Istanbul

Turkey’s central bank is doing everything it can to stall the lira’s plunge against the dollar — except aggressively raise interest rates.

In the last month, it has used a string of fringe tools to prop up the lira and cut banks off from cheaper sources of funding. The measures haven’t yet shored up the currency, which fell to a record low against the dollar on Wednesday. Investors are concerned that the central bank is under pressure from President Recep Tayyip Erdogan, who argues that high rates are a cause of inflation rather than a tool to control it. He said last week that the bank’s policy was on the “wrong path.”

Here’s a breakdown of the tools policymakers have opted for so far:

FX boost

On November 6, the central bank reduced the amount of foreign currency lenders needed to park as reserves with the regulator, freeing up $1.4 billion of foreign exchange for banks while siphoning out the same amount of local currency from the market.

Exporter loans

On the same day, it introduced a measure allowing exporters to repay as much as $5 billion of foreign-currency loans due through Feb. 1 in liras at favourable rates. In doing so, the bank forfeited a source of hard currency to build its currency reserves, though it was also intended to reduce pressure on the lira by removing some foreign-exchange demand from the market.

Forwards

With the lira still dropping, the regulator on Monday began auctioning non-deliverable forward contracts to allow companies with foreign-currency liabilities to protect themselves by locking in exchange rates. It plans to sell as much as $3 billion in one-, three- and six-month contracts through the end of the year. They will be settled in liras, which means the operation won’t eat into the central bank’s reserves, it said.

Tighter liquidity

On Tuesday, the central bank said it was cutting lenders off from its 9.25 per cent interbank overnight rate — the source of about 10 per cent of their funding — meaning that all financing from Wednesday would be delivered via its late liquidity window at 12.25 per cent. That lifts the effective borrowing cost for Turkish banks by 25 basis points, and puts it on par with the upper band of Turkey’s main so-called interest-rate corridor.

What’s next?

The regulator will likely drive borrowing costs higher with “measured hikes” to the late liquidity window before its next scheduled meeting on Dec. 14, said Phoenix Kalen, a strategist at Societe Generale in London. The outlook for the lira remains “bleak,” at least until the central bank shows “further willingness to pull up the weighted cost of funding,” she said.
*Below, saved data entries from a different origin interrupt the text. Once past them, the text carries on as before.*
Calculated properties

formula; symmetry; system; functional; remark; result
tetragonal MgZrN2; I4_1/amd; (101) surface plane, 4.0 Å film; hybrid DFT (HSE06); doubtful; E_vac − E_VBM 4.75 eV
orthorhombic PdCuSn4; Fmmm; neutral B interstitial, 24-atom cell; hybrid DFT (HSE06); -; DOS within ~0.4 eV of EF 0.342 states/eV per atom
monoclinic ordered Sc0.5Al0.5N; Cm; neutral missing N atom (site 1 of 6), 36-atom cell, from the pure elements; SCAN; doubtful: it includes the strain energy of another functional's geometry; defect formation energy 4.52 eV
rhombohedral Ta2Nb2V3C7; R-3m; Pb substitutional on vanadium (site 2 of 2), 16.7% Pb; DFT (r2SCAN); -; DOS within ~0.4 eV of EF 0.411 states/eV per atom
cubic Mg26MnSe27; F-43m; -; DFT (r2SCAN); -; maximum local spin moment 4.468 μ_B
Li2MgMnF6; R3; Pt substituting for Li (site 1 of 2), 1 in 8; DFT (PBEsol); -; calculated E_gap (HOMO-LUMO) 0.000 eV
rhombohedral Mg8LaSb6; R-3; Bi substitutional on Sb, 1 in 12; DFT (r2SCAN); -; substitution energy 0.47 eV
tetragonal Y2Ge3N4O3; P-42_1m; (100) surface plane, 11.7 Å film; OFR2; -; calculated lowest direct band-gap energy E_dir 2.186 eV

Investors on Tuesday were nearly unanimous that the central bank has little choice but to raise rates — putting it on a collision course with Erdogan that Governor Murat Cetinkaya had until recently managed to avoid.

The currency fell 0.5 per cent to 3.9742 per dollar as of 3:25pm in Istanbul, having earlier slid as much as 0.7 per cent to a record low 3.9826.

“There is huge pressure on the lira, and at some point the Turkish central bank needs to take a bold decision,” said Ogeday Topcular, a fund manager at RAM Capital in Geneva. “Sooner or later the central bank will have to do what they think would stop the bleeding, and my guess is that this would be a rate hike.”